TASK TO COMPLETE: Each entry below is to be extracted exactly.

━━━━━ RECORDS FOR THIS TASK ━━━━━

First-principles data

1. monoclinic TaW7 (No. 12): BLYP density of states within about 0.2 eV of the Fermi level 0.415 states/eV per atom
2. tetragonal ordered Sn0.25Si0.25Ge0.5 (No. 115), +1.5% equibiaxial strain in (100), other strain components zero: GGA-PBE density of states within about 0.2 eV of the Fermi level 0.037 states/eV per atom, energy relative to the unstrained cell 4.609 meV/atom, mean in-plane stress, positive in tension 1.961 GPa
3. tetragonal TiMoAgCu2 (No. 107): LAK density of states within about 0.2 eV of the Fermi level 0.919 states/eV per atom
4. trigonal Ni2Au2In3Sn3 (No. 156), (10-10) biaxial strain, ε = +0.8%: rSCAN density of states within about 0.2 eV of the Fermi level 0.309 states/eV per atom
5. trigonal Ge2Si3C3Sn2 (No. 156), (0001) biaxial strain, ε = +1%: rev-vdW-DF2 density of states within about 0.2 eV of the Fermi level 0.166 states/eV per atom, energy relative to the unstrained cell 2.191 meV/atom, mean in-plane stress, positive in tension 2.203 GPa
6. orthorhombic Pt3Zn3SnSb (No. 25), (100) biaxial strain, ε = +1.5%: GGA-PBE density of states within about 0.2 eV of the Fermi level 0.290 states/eV per atom, energy relative to the unstrained cell 2.616 meV/atom, mean in-plane stress, positive in tension 1.386 GPa
7. rhombohedral Bi2O2Te (No. 166), with the lattice vectors of Bi2O2Se: PBE+D3(BJ) density of states within about 0.2 eV of the Fermi level 0.166 states/eV per atom
8. 1T-MoTe2: LAK density of states within about 0.2 eV of the Fermi level 0.327 states/eV per atom
9. rhombohedral MgY4ScOs2 (No. 166), P = 4.5 GPa: GGA-PBE density of states within about 0.2 eV of the Fermi level 0.800 states/eV per atom
10. rhombohedral TiBiSc2O6 (No. 155): SCAN (remark: doubtful) density of states within about 0.2 eV of the Fermi level 0.170 states/eV per atom, spin polarisation near the Fermi level 65.39 %
11. tetragonal CuIn (No. 123), optimized from a Cmmm geometry: LDA density of states within about 0.2 eV of the Fermi level 0.356 states/eV per atom
12. ZrN (F-43m), on the lattice of NbN: GGA-PBE density of states within about 0.2 eV of the Fermi level 0.316 states/eV per atom, mean Fermi velocity 7.109 10⁵ m/s
13. Hf3CN2 (P-3m1), +1.6% biaxial strain in the (0001) plane: GGA-PBEsol density of states within about 0.2 eV of the Fermi level 0.278 states/eV per atom
14. tetragonal Fe2B (No. 140): LAK density of states within about 0.2 eV of the Fermi level 0.411 states/eV per atom, spin polarisation near the Fermi level -53.08 %, largest spin moment on one atom 2.476 μB [expt.: ordered moment 1.9 μB (tetragonal CuAl2-type, for Fe)]
15. C15 ScAl2 (No. 227), (001) biaxial strain, ε = +4.5%: GGA-PBEsol density of states within about 0.2 eV of the Fermi level 0.635 states/eV per atom, energy relative to the unstrained cell 44.24 meV/atom, mean in-plane stress, positive in tension 8.026 GPa
16. orthorhombic VNbO4 (No. 65): r²SCAN density of states within about 0.2 eV of the Fermi level 0.392 states/eV per atom, spin polarisation near the Fermi level 85.10 %, largest spin moment on one atom 1.669 μB
17. trigonal LaTiAl2O6 (No. 164): GGA-PBEsol density of states within about 0.2 eV of the Fermi level 0.382 states/eV per atom, spin polarisation near the Fermi level 96.80 %, largest spin moment on one atom 0.920 μB
18. tetragonal Ag3Al5 (No. 123), (001) biaxial strain, ε = +1%: r²SCAN density of states within about 0.2 eV of the Fermi level 0.326 states/eV per atom, energy relative to the unstrained cell 2.086 meV/atom, mean in-plane stress, positive in tension 1.972 GPa
19. trigonal InAl2 (No. 164): GGA-PBEsol (remark: doubtful: the k-mesh, or the interpolation on it, may be too coarse) density of states within about 0.2 eV of the Fermi level 0.446 states/eV per atom
20. orthorhombic ordered Cd0.1Zn0.9 (No. 38), (001) biaxial strain, ε = +0.75%: WC (remark: doubtful: the k-mesh, or the interpolation on it, may be too coarse) density of states within about 0.2 eV of the Fermi level 0.245 states/eV per atom
21. ZrVN2 (R-3m): r²SCAN density of states within about 0.2 eV of the Fermi level 0.490 states/eV per atom, mean Fermi velocity 4.241 10⁵ m/s
22. RuCo5Ni (Cm), -1.2% uniaxial strain along [010]: GGA-PBE density of states within about 0.2 eV of the Fermi level 1.408 states/eV per atom, spin polarisation near the Fermi level -42.18 %, largest spin moment on one atom 1.797 μB, energy relative to the unstrained cell 1.353 meV/atom, uniaxial stress, positive in tension -3.332 GPa
23. orthorhombic TaNbAsP (No. 25), (001) biaxial strain, ε = +1.5%: GGA-PBEsol (remark: doubtful) density of states within about 0.2 eV of the Fermi level 0.103 states/eV per atom
24. Sc2RuAlO6 (I4/m): GGA-PBE density of states within about 0.2 eV of the Fermi level 0.434 states/eV per atom, spin polarisation near the Fermi level -95.42 %, largest spin moment on one atom 0.537 μB
25. orthorhombic TiWO5 (No. 38): r²SCAN density of states within about 0.2 eV of the Fermi level 0.069 states/eV per atom
26. rhombohedral ReCuPt4Ga2 (No. 166): r²SCAN density of states within about 0.2 eV of the Fermi level 0.471 states/eV per atom, spin polarisation near the Fermi level -1.76 %
27. B2 MgAg, P = 6 GPa: vdW-DF-C09 density of states within about 0.2 eV of the Fermi level 0.260 states/eV per atom, mean Fermi velocity 13.61 10⁵ m/s
28. cubic NbN (No. 225): GGA-PBE density of states within about 0.2 eV of the Fermi level 0.493 states/eV per atom, mean Fermi velocity 8.340 10⁵ m/s
29. MoReTe4 (P-6m2): r²SCAN density of states within about 0.2 eV of the Fermi level 0.571 states/eV per atom
30. tetragonal ZrAu2 (No. 139): GGA-PBEsol density of states within about 0.2 eV of the Fermi level 0.543 states/eV per atom, mean Fermi velocity 2.484 10⁵ m/s
31. LiCaSn2 (F-43m): r²SCAN density of states within about 0.2 eV of the Fermi level 0.436 states/eV per atom, mean Fermi velocity 5.971 10⁵ m/s
32. Mo3Ir (Pm-3n), +2.4% biaxial strain in the (001) plane, other dimensions held: GGA-PBEsol density of states within about 0.2 eV of the Fermi level 1.257 states/eV per atom, energy relative to the unstrained cell 36.90 meV/atom, mean in-plane stress, positive in tension 15.27 GPa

━━━━━

SOLVED EXERCISE:
First-principles data

1. monoclinic TaW7 (No. 12): BLYP density of states within about 0.2 eV of the Fermi level 0.415 states/eV per atom
2. tetragonal ordered Sn0.25Si0.25Ge0.5 (No. 115), +1.5% equibiaxial strain in (100), other strain components zero: GGA-PBE density of states within about 0.2 eV of the Fermi level 0.037 states/eV per atom, energy relative to the unstrained cell 4.609 meV/atom, mean in-plane stress, positive in tension 1.961 GPa
3. tetragonal TiMoAgCu2 (No. 107): LAK density of states within about 0.2 eV of the Fermi level 0.919 states/eV per atom
4. trigonal Ni2Au2In3Sn3 (No. 156), (10-10) biaxial strain, ε = +0.8%: rSCAN density of states within about 0.2 eV of the Fermi level 0.309 states/eV per atom
5. trigonal Ge2Si3C3Sn2 (No. 156), (0001) biaxial strain, ε = +1%: rev-vdW-DF2 density of states within about 0.2 eV of the Fermi level 0.166 states/eV per atom, energy relative to the unstrained cell 2.191 meV/atom, mean in-plane stress, positive in tension 2.203 GPa
6. orthorhombic Pt3Zn3SnSb (No. 25), (100) biaxial strain, ε = +1.5%: GGA-PBE density of states within about 0.2 eV of the Fermi level 0.290 states/eV per atom, energy relative to the unstrained cell 2.616 meV/atom, mean in-plane stress, positive in tension 1.386 GPa
7. rhombohedral Bi2O2Te (No. 166), with the lattice vectors of Bi2O2Se: PBE+D3(BJ) density of states within about 0.2 eV of the Fermi level 0.166 states/eV per atom
8. 1T-MoTe2: LAK density of states within about 0.2 eV of the Fermi level 0.327 states/eV per atom
9. rhombohedral MgY4ScOs2 (No. 166), P = 4.5 GPa: GGA-PBE density of states within about 0.2 eV of the Fermi level 0.800 states/eV per atom
10. rhombohedral TiBiSc2O6 (No. 155): SCAN (remark: doubtful) density of states within about 0.2 eV of the Fermi level 0.170 states/eV per atom, spin polarisation near the Fermi level 65.39 %
11. tetragonal CuIn (No. 123), optimized from a Cmmm geometry: LDA density of states within about 0.2 eV of the Fermi level 0.356 states/eV per atom
12. ZrN (F-43m), on the lattice of NbN: GGA-PBE density of states within about 0.2 eV of the Fermi level 0.316 states/eV per atom, mean Fermi velocity 7.109 10⁵ m/s
13. Hf3CN2 (P-3m1), +1.6% biaxial strain in the (0001) plane: GGA-PBEsol density of states within about 0.2 eV of the Fermi level 0.278 states/eV per atom
14. tetragonal Fe2B (No. 140): LAK density of states within about 0.2 eV of the Fermi level 0.411 states/eV per atom, spin polarisation near the Fermi level -53.08 %, largest spin moment on one atom 2.476 μB [expt.: ordered moment 1.9 μB (tetragonal CuAl2-type, for Fe)]
15. C15 ScAl2 (No. 227), (001) biaxial strain, ε = +4.5%: GGA-PBEsol density of states within about 0.2 eV of the Fermi level 0.635 states/eV per atom, energy relative to the unstrained cell 44.24 meV/atom, mean in-plane stress, positive in tension 8.026 GPa
16. orthorhombic VNbO4 (No. 65): r²SCAN density of states within about 0.2 eV of the Fermi level 0.392 states/eV per atom, spin polarisation near the Fermi level 85.10 %, largest spin moment on one atom 1.669 μB
17. trigonal LaTiAl2O6 (No. 164): GGA-PBEsol density of states within about 0.2 eV of the Fermi level 0.382 states/eV per atom, spin polarisation near the Fermi level 96.80 %, largest spin moment on one atom 0.920 μB
18. tetragonal Ag3Al5 (No. 123), (001) biaxial strain, ε = +1%: r²SCAN density of states within about 0.2 eV of the Fermi level 0.326 states/eV per atom, energy relative to the unstrained cell 2.086 meV/atom, mean in-plane stress, positive in tension 1.972 GPa
19. trigonal InAl2 (No. 164): GGA-PBEsol (remark: doubtful: the k-mesh, or the interpolation on it, may be too coarse) density of states within about 0.2 eV of the Fermi level 0.446 states/eV per atom
20. orthorhombic ordered Cd0.1Zn0.9 (No. 38), (001) biaxial strain, ε = +0.75%: WC (remark: doubtful: the k-mesh, or the interpolation on it, may be too coarse) density of states within about 0.2 eV of the Fermi level 0.245 states/eV per atom
21. ZrVN2 (R-3m): r²SCAN density of states within about 0.2 eV of the Fermi level 0.490 states/eV per atom, mean Fermi velocity 4.241 10⁵ m/s
22. RuCo5Ni (Cm), -1.2% uniaxial strain along [010]: GGA-PBE density of states within about 0.2 eV of the Fermi level 1.408 states/eV per atom, spin polarisation near the Fermi level -42.18 %, largest spin moment on one atom 1.797 μB, energy relative to the unstrained cell 1.353 meV/atom, uniaxial stress, positive in tension -3.332 GPa
23. orthorhombic TaNbAsP (No. 25), (001) biaxial strain, ε = +1.5%: GGA-PBEsol (remark: doubtful) density of states within about 0.2 eV of the Fermi level 0.103 states/eV per atom
24. Sc2RuAlO6 (I4/m): GGA-PBE density of states within about 0.2 eV of the Fermi level 0.434 states/eV per atom, spin polarisation near the Fermi level -95.42 %, largest spin moment on one atom 0.537 μB
25. orthorhombic TiWO5 (No. 38): r²SCAN density of states within about 0.2 eV of the Fermi level 0.069 states/eV per atom
26. rhombohedral ReCuPt4Ga2 (No. 166): r²SCAN density of states within about 0.2 eV of the Fermi level 0.471 states/eV per atom, spin polarisation near the Fermi level -1.76 %
27. B2 MgAg, P = 6 GPa: vdW-DF-C09 density of states within about 0.2 eV of the Fermi level 0.260 states/eV per atom, mean Fermi velocity 13.61 10⁵ m/s
28. cubic NbN (No. 225): GGA-PBE density of states within about 0.2 eV of the Fermi level 0.493 states/eV per atom, mean Fermi velocity 8.340 10⁵ m/s
29. MoReTe4 (P-6m2): r²SCAN density of states within about 0.2 eV of the Fermi level 0.571 states/eV per atom
30. tetragonal ZrAu2 (No. 139): GGA-PBEsol density of states within about 0.2 eV of the Fermi level 0.543 states/eV per atom, mean Fermi velocity 2.484 10⁵ m/s
31. LiCaSn2 (F-43m): r²SCAN density of states within about 0.2 eV of the Fermi level 0.436 states/eV per atom, mean Fermi velocity 5.971 10⁵ m/s
32. Mo3Ir (Pm-3n), +2.4% biaxial strain in the (001) plane, other dimensions held: GGA-PBEsol density of states within about 0.2 eV of the Fermi level 1.257 states/eV per atom, energy relative to the unstrained cell 36.90 meV/atom, mean in-plane stress, positive in tension 15.27 GPa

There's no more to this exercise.